Impact
This vulnerability occurs when LiquidJS loads partial or layout templates through {% include %}, {% render %}, or {% layout %} tags. The engine checks that the requested path is inside the configured root directories using a string comparison, but it does not resolve the actual filesystem path. Therefore a symlink placed under the partials or layouts root that points to a file outside the allowed directory can be loaded and executed. An attacker who can create or modify a symlink in the trusted template tree can thus have LiquidJS render a malicious template or read sensitive files, which may lead to remote code execution or information disclosure. The flaw is a classic path‑traversal/symlink abuse (CWE‑61).
Affected Systems
Products affected are LiquidJS libraries released by harttle. Any installation using a version earlier than 10.25.3 is vulnerable. The issue is documented for all variants of LiquidJS that support include, render, or layout tags, as the root restriction check is universal across them.
Risk and Exploitability
The CVSS base score for this flaw is 8.2, indicating a high severity. Attackers require the ability to place or modify a symlink within the allowed partials or layout directories, a capability that exists in environments where user input can influence uploaded themes, theme archives, or repository‑controlled template trees.

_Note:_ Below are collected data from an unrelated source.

Tl2 -0.00016 -0.00313 0.00074

O23 moved by -0.00432 -0.00612 0.01300
O1 0.00026 0.00125 0.00017
O2 -0.00072 0.00157 0.00615
O3 -0.00114 0.00079 0.00024
O4 0.00060 0.00064 0.00070
O5 0.00041 0.00256 0.00149
O6 -0.00228 0.00226 0.00205
O7 0.00012 0.00164 0.00103
O8 0.00086 -0.00133 0.00545
O9 -0.00134 0.00209 0.00518
O10 0.00069 0.00033 0.00282
O11 0.00052 -0.00088 0.00173
O12 0.00328 0.00200 0.00383
O13 0.01217 -0.00154 -0.00042
O14 0.00064 -0.00139 -0.00077
O15 0.01058 -0.01161 -0.00570
O16 -0.00244 -0.00274 0.00257
O17 0.00264 -0.00675 0.00490
O18 -0.00053 -0.00071 -0.00158
O19 -0.01292 -0.01355 0.01066
O20 -0.00275 0.00815 -0.00899
O21 0.00119 0.00553 0.02660
O22 -0.00272 0.01107 -0.01069
O23 -0.03960 0.17117 -0.21681
O24 0.00132 0.00237 -0.00004
O25 0.00196 -0.00372 0.00135
O26 0.01519 -0.00498 0.03030
O27 0.00317 -0.00343 0.00358
O28 -0.00343 -0.03194 0.01053
O29 0.00148 -0.00264 -0.00148
O30 -0.00136 -0.00184 0.00412
O31 -0.00220 -0.00311 0.00151
O32 0.00004 0.00100 -0.00214
O33 0.00011 -0.00281 -0.00250
O34 -0.00026 -0.00062 0.00433
O35 0.00126 -0.00149 -0.00082
O36 -0.00262 -0.00658 -0.00296
K1 -0.00035 0.00270 0.00134
K2 0.00035 0.00152 0.00003
K3 -0.00568 -0.00549 0.00507
K4 -0.00251 0.00094 0.01030
Ag1 -0.00205 -0.00112 -0.00214
Ag2 -0.00058 -0.00034 -0.00311
Sb1 0.00100 -0.00167 -0.00319
Sb2 0.01039 -0.01221 -0.00397
Sb3 0.00022 -0.00418 -0.00429
Sb4 -0.00090 -0.00300 -0.00322
Sb5 -0.00199 0.00775 -0.00550
Sb6 -0.00457 0.00801 0.00712
Sb7 0.00804 -0.00473 0.00515
Sb8 0.02063 -0.09915 0.12537
Sb9 0.00181 -0.02584 0.03314
Sb10 -0.00155 0.00631 -0.01693
Sb11 0.00339 0.01326 -0.00905
Sb12 -0.00013 0.00563 -0.00209
Hg1 -0.00138 -0.00156 -0.00026
Hg2 -0.00399 0.00412 -0.00372
Hg3 -0.00018 0.00258 -0.00473
Hg4 -0.00117 -0.00029 -0.00488
Tl1 0.00103 0.00043 0.00388
Tl2 -0.00194 -0.00441 -0.00074

O23 moved by 0.00432 0.00612 -0.01300
O1 0.00049 0.00075 -0.00201
O2 0.00181 -0.00160 -0.00401
O3 -0.00065 -0.00155 -0.00054
O4 -0.00053 -0.00167 -0.00127
O5 0.00032 -0.00209 -0.00223
O6 -0.00369 -0.00377 0.00092
O7 -0.00017 -0.00092 -0.00040
O8 0.00051 0.00083 -0.00241
O9 0.00095 -0.00101 -0.00409
O10 0.00096 0.00286 0.00058
O11 -0.00008 0.00148 -0.00125
O12 -0.00130 -0.00307 -0.00542
O13 -0.01288 0.00190 0.00003
O14 -0.00012 0.00324 -0.00010
O15 -0.00770 0.01202 0.00659
O16 0.00318 0.00255 -0.00323
O17 -0.00155 0.00415 -0.00686
O18 -0.00019 0.00186 0.00457
O19 0.01114 0.01212 -0.01205
O20 0.00162 -0.00933 0.00925
O21 0.00233 -0.00465 -0.02355
O22 0.00419 -0.00859 0.01194
O23 0.04591 -0.18260 0.22820
O24 0.00246 -0.00270 -0.00279
O25 -0.00259 0.00213 -0.00212
O26 -0.01458 0.00895 -0.02921
O27 -0.00219 0.00212 -0.00208
O28 0.00219 0.03248 -0.01383
O29 -0.00078 0.00263 0.00031
O30 0.00212 0.00144 -0.00446
O31 0.00182 0.00078 -0.00322
O32 0.00037 -0.00058 0.00233
O33 -0.00077 0.00101 0.00010
O34 -0.00037 0.00243 0.00003
O35 0.00008 0.00159 -0.00437
O36 0.00323 0.00723 0.00270
K1 -0.00091 -0.00154 -0.00256
K2 0.00053 0.00008 -0.00169
K3 0.00424 0.00438 -0.00458
K4 0.00105 -0.00076 -0.00870
Ag1 0.00012 0.00250 0.00080
Ag2 -0.00089 -0.00137 0.00042
Sb1 0.00112 0.00144 0.00372
Sb2 -0.00750 0.01518 0.00031
Sb3 0.00094 0.00081 0.00404
Sb4 -0.00153 0.00147 0.00564
Sb5 -0.00184 -0.00279 0.00161
Sb6 0.00359 -0.00864 -0.00457
Sb7 -0.00499 0.00143 -0.00594
Sb8 -0.02650 0.10494 -0.13126
Sb9 -0.00266 0.02418 -0.03413
Sb10 -0.00083 -0.00584 0.01559
Sb11 -0.00373 -0.01081 0.01192
Sb12 0.00250 -0.00402 0.00108
Hg1 -0.00014 0.00067 0.00217
Hg2 0.00049 -0.00043 0.00641
Hg3 -0.00003 -0.00347 0.00728
Hg4 -0.00127 -0.00021 0.00241
Tl1 0.00042 -0.00199 -0.00461
Tl2 0.00232 0.00235 -0.00142

O24 moved by 0.01500 0.00000 0.00000
O1 -0.00012 0.00124 -0.00080
O2 0.00457 0.00586 0.02035
O3 -0.01028 -0.00047 0.00115
O4 0.00162 0.00101 0.00087
O5 -0.00086 0.00129 0.00025
O6 0.00137 0.00419 0.00297
O7 0.00004 0.00074 0.00045
O8 0.00118 0.00023 -0.00015
O9 -0.00054 0.00100 0.00060
O10 0.00165 0.00242 0.00131
O11 -0.00102 0.00394 -0.00133
O12 0.00144 0.00001 -0.00062
O13 0.03700 0.01362 0.01743
O14 0.00100 0.00239 0.00066
O15 0.00337 0.00274 0.00194
O16 0.00629 0.02073 -0.00289
O17 0.00398 -0.00245 -0.00215
O18 -0.00130 0.00213 0.00359
O19 -0.00076 -0.01415 -0.00733
O20 0.00448 0.00863 -0.01217
O21 0.03354 -0.00498 -0.00166
O22 -0.00652 -0.00315 0.00227
O23 0.00496 -0.00403 0.00077
O24 -0.18531 -0.11485 -0.05661
O25 -0.00037 -0.00059 -0.00067
O26 -0.00008 0.00143 0.00111
O27 0.00084 -0.00094 -0.00012
O28 0.00091 0.00137 -0.00379
O29 -0.00080 0.00025 -0.00209
O30 0.00010 -0.00074 -0.00073
O31 0.00002 -0.00137 -0.00100
O32 0.00027 0.00049 0.00123
O33 -0.00073 -0.00016 -0.00078
O34 -0.00121 -0.00004 0.00409
O35 0.00270 -0.00136 -0.00128
O36 0.00073 0.00115 0.00075
K1 -0.00061 0.00047 -0.00041
K2 0.00147 -0.00012 -0.00098
K3 -0.00073 0.00077 -0.00110
K4 -0.00077 -0.00010 0.00006
Ag1 0.01113 -0.00490 -0.00161
Ag2 -0.00011 0.00355 -0.00230
Sb1 0.00136 -0.00352 -0.00900
Sb2 0.08655 0.05928 0.01345
Sb3 -0.00084 -0.00421 -0.00104
Sb4 -0.00022 -0.00366 0.00064
Sb5 -0.00896 -0.00282 0.00012
Sb6 -0.00026 -0.00281 -0.00109
Sb7 0.03574 0.01849 0.01657
Sb8 -0.02343 0.00231 0.01426
Sb9 0.00161 0.00632 0.01066
Sb10 -0.00106 0.00004 0.00010
Sb11 -0.00028 0.00100 0.00146
Sb12 0.00131 0.00090 -0.00035
Hg1 0.00108 -0.00038 0.00056
Hg2 -0.00406 0.00402 -0.00184
Hg3 0.00193 0.00142 -0.00010
Hg4 -0.00119 -0.00030 -0.00142
Tl1 -0.00179 -0.00214 -0.00036
Tl2 0.00002 -0.00118 -0.00194

O24 moved by -0.01500 0.00000 0.00000
O1 0.00087 0.00074 -0.00104
O2 -0.00354 -0.00588 -0.01866
O3 0.00858 -0.00038 -0.00151
O4 -0.00155 -0.00205 -0.00146
O5 0.00160 -0.00083 -0.00100
O6 -0.00737 -0.00564 -0.00002
O7 -0.00006 -0.00003 0.00018
O8 0.00018 -0.00075 0.00323
O9 0.00015 0.00007 0.00050
O10 0.00000 0.00075 0.00208
O11 0.00147 -0.00339 0.00182
O12 0.00052 -0.00112 -0.00097
O13 -0.03668 -0.01286 -0.01720
O14 -0.00049 -0.00059 -0.00153
O15 -0.00031 -0.00255 -0.00126
O16 -0.00578 -0.02092 0.00224
O17 -0.00290 -0.00005 0.00014
O18 0.00056 -0.00099 -0.00068
O19 -0.00125 0.01236 0.00627
O20 -0.00548 -0.01012 0.01235
O21 -0.03103 0.00621 0.00547
O22 0.00843 0.00590 -0.00150
O23 -0.00356 0.00172 0.00196
O24 0.19343 0.12144 0.05620
O25 -0.00028 -0.00100 -0.00011
O26 0.00040 0.00256 -0.00036
O27 0.00014 -0.00034 0.00164
O28 -0.00216 -0.00042 0.00053
O29 0.00158 -0.00032 0.00097
O30 0.00066 0.00035 0.00041
O31 -0.00040 -0.00097 -0.00070
O32 0.00015 -0.00007 -0.00108
O33 0.00008 -0.00165 -0.00164
O34 0.00059 0.00186 0.00026
O35 -0.00137 0.00148 -0.00394
O36 -0.00013 -0.00053 -0.00100
K1 -0.00065 0.00072 -0.00077
K2 -0.00061 0.00176 -0.00069
K3 -0.00021 -0.00165 0.00150
K4 -0.00053 -0.00006 0.00103
Ag1 -0.01194 0.00559 -0.00001
Ag2 -0.00144 -0.00527 -0.00041
Sb1 0.00075 0.00331 0.00960
Sb2 -0.08857 -0.06302 -0.01921
Sb3 0.00200 0.00089 0.00081
Sb4 -0.00221 0.00220 0.00180
Sb5 0.00522 0.00792 -0.00405
Sb6 -0.00076 0.00224 0.00366
Sb7 -0.03272 -0.02188 -0.01701
Sb8 0.02195 -0.00610 -0.01104
Sb9 -0.00320 -0.00776 -0.01170
Sb10 -0.00133 0.00045 -0.00152
Sb11 -0.00003 0.00151 0.00135
Sb12 0.00105 0.00072 -0.00068
Hg1 -0.00259 -0.00052 0.00133
Hg2 0.00057 -0.00034 0.00452
Hg3 -0.00218 -0.00227 0.00253
Hg4 -0.00126 -0.00021 -0.00108
Tl1 0.00330 0.00064 -0.00035
Tl2 0.00035 -0.00089 -0.00023

O24 moved by -0.00003 0.01500 0.00000
O1 0.00358 0.00520 0.00097
O2 0.00458 -0.00208 0.01724
O3 -0.00207 0.03834 0.02266
O4 0.00106 0.00027 0.00192
O5 0.00007 -0.00058 0.00358
O6 0.00269 0.00268 0.00271
O7 -0.00314 0.00197 0.00231
O8 0.00173 0.00078 -0.00247
O9 -0.00078 0.00245 0.00144
O10 0.00158 0.00507 0.00080
O11 -0.00365 0.01114 -0.00372
O12 0.00170 0.00149 0.00025
O13 0.01647 -0.00350 0.00223
O14 0.00186 0.00580 0.00168
O15 -0.00079 0.00240 0.00322
O16 0.02036 0.03826 -0.00359
O17 0.00112 -0.00219 -0.00347
O18 0.00078 0.00417 0.00715
O19 -0.02177 0.01093 0.00946
O20 0.01146 0.00742 -0.01889
O21 0.00711 -0.01153 -0.00396
O22 -0.00358 -0.01011 0.00397
O23 0.00322 -0.00663 0.00253
O24 -0.11411 -0.24667 -0.12992
O25 -0.00040 -0.00074 -0.00011
O26 -0.00032 0.00125 0.00185
O27 -0.00012 -0.00181 -0.00085
O28 0.00101 0.00132 -0.00565
O29 -0.00099 -0.00003 -0.00298
O30 0.00038 -0.00108 -0.00149
O31 0.00005 -0.00189 -0.00192
O32 0.00036 0.00077 0.00339
O33 -0.00083 0.00070 -0.00032
O34 -0.00119 -0.00091 0.00400
O35 0.00184 -0.00171 0.00009
O36 0.00086 0.00224 0.00073
K1 -0.00063 -0.00144 -0.00196
K2 0.00144 -0.00285 0.00075
K3 -0.00059 0.00084 0.00037
K4 -0.00062 -0.00017 -0.00051
Ag1 -0.00481 0.00749 0.00318
Ag2 0.00290 0.00407 -0.00294
Sb1 0.00062 -0.00192 -0.00920
Sb2 0.05629 0.08261 0.01779
Sb3 -0.00095 -0.00676 -0.00202
Sb4 0.00391 -0.01652 -0.01206
Sb5 -0.01303 -0.01307 0.00386
Sb6 -0.00058 -0.00543 -0.00325
Sb7 0.02102 0.07965 0.06291
Sb8 0.00441 0.00856 0.00492
Sb9 0.00289 0.01298 0.01358
Sb10 -0.00093 -0.00180 0.00032
Sb11 -0.00078 0.00096 0.00245
Sb12 0.00157 0.00161 -0.00035
Hg1 0.00006 0.00157 0.00010
Hg2 -0.00258 0.00569 0.00180
Hg3 0.00360 -0.00410 0.00725
Hg4 -0.00127 0.00009 0.00098
Tl1 -0.00197 -0.00388 0.00057
Tl2 -0.00008 -0.00139 -0.00344

O24 moved by 0.00003 -0.01500 0.00000
O1 -0.00292 -0.00324 -0.00286
O2 -0.00351 0.00227 -0.01508
O3 0.00045 -0.04034 -0.02362
O4 -0.00096 -0.00125 -0.00250
O5 0.00065 0.00112 -0.00439
O6 -0.00864 -0.00409 0.00025
O7 0.00318 -0.00124 -0.00172
O8 -0.00035 -0.00131 0.00547
O9 0.00039 -0.00139 -0.00036
O10 0.00007 -0.00189 0.00260
O11 0.00411 -0.01056 0.00418
O12 0.00026 -0.00259 -0.00186
O13 -0.01677 0.00371 -0.00268
O14 -0.00130 -0.00394 -0.00245
O15 0.00379 -0.00226 -0.00254
O16 -0.01913 -0.03728 0.00283
O17 0.00000 -0.00044 0.00147
O18 -0.00151 -0.00306 -0.00423
O19 0.01902 -0.01257 -0.01028
O20 -0.01272 -0.00888 0.01915
O21 -0.00343 0.01267 0.00775
O22 0.00544 0.01273 -0.00311
O23 -0.00190 0.00434 0.00014
O24 0.12154 0.24656 0.12374
O25 -0.00025 -0.00086 -0.00065
O26 0.00063 0.00273 -0.00111
O27 0.00110 0.00050 0.00236
O28 -0.00227 -0.00037 0.00239
O29 0.00177 -0.00005 0.00188
O30 0.00037 0.00067 0.00118
O31 -0.00042 -0.00045 0.00022
O32 0.00007 -0.00035 -0.00322
O33 0.00018 -0.00250 -0.00207
O34 0.00057 0.00271 0.00039
O35 -0.00051 0.00180 -0.00526
O36 -0.00025 -0.00161 -0.00097
K1 -0.00063 0.00261 0.00075
K2 -0.00058 0.00449 -0.00244
K3 -0.00036 -0.00173 0.00004
K4 -0.00067 0.00001 0.00160
Ag1 0.00314 -0.00620 -0.00463
Ag2 -0.00428 -0.00571 0.00000
Sb1 0.00153 0.00163 0.00969
Sb2 -0.05933 -0.08420 -0.02329
Sb3 0.00212 0.00337 0.00180
Sb4 -0.00639 0.01508 0.01469
Sb5 0.00902 0.01805 -0.00774
Sb6 -0.00047 0.00486 0.00575
Sb7 -0.01598 -0.07906 -0.05752
Sb8 -0.00560 -0.01190 -0.00153
Sb9 -0.00439 -0.01442 -0.01460
Sb10 -0.00146 0.00231 -0.00169
Sb11 0.00046 0.00157 0.00034
Sb12 0.00079 0.00005 -0.00072
Hg1 -0.00160 -0.00251 0.00183
Hg2 -0.00098 -0.00194 0.00082
Hg3 -0.00377 0.00326 -0.00473
Hg4 -0.00118 -0.00058 -0.00346
Tl1 0.00346 0.00235 -0.00128
Tl2 0.00045 -0.00068 0.00125

O24 moved by -0.00432 -0.00612 0.01300
O1 0.00051 0.00017 -0.00116
O2 0.01299 0.01052 0.01560
O3 0.00051 0.00098 -0.00561
O4 0.00155 0.00196 0.00070
O5 -0.00037 0.00175 -0.00037
O6 -0.00480 -0.00258 -0.00184
O7 -0.00021 0.00069 -0.00032
O8 0.00005 -0.00118 0.00236
O9 -0.00062 0.00075 0.00174
O10 0.00082 0.00073 0.00088
O11 0.00055 -0.00165 0.00045
O12 0.00145 -0.00055 0.00027
O13 0.00101 0.00341 -0.00467
O14 -0.00051 -0.00050 -0.00294
O15 0.00063 0.00152 0.00085
O16 -0.00705 -0.01902 -0.00663
O17 -0.00151 0.00099 -0.00354
O18 0.00091 0.00407 0.00267
O19 -0.00365 0.00835 -0.00304
O20 -0.01459 -0.01699 0.00676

The EPSS score is below 1 %, suggesting few exploitable public deployments at present, and the vulnerability is not present in CISA's KEV catalog. Nonetheless, once an attacker can write to the template root, exploitation is straightforward and could achieve code execution under the privileges of the running application. Implementing the fix removes the path containment flaw and eliminates the possibility of executing unintended templates.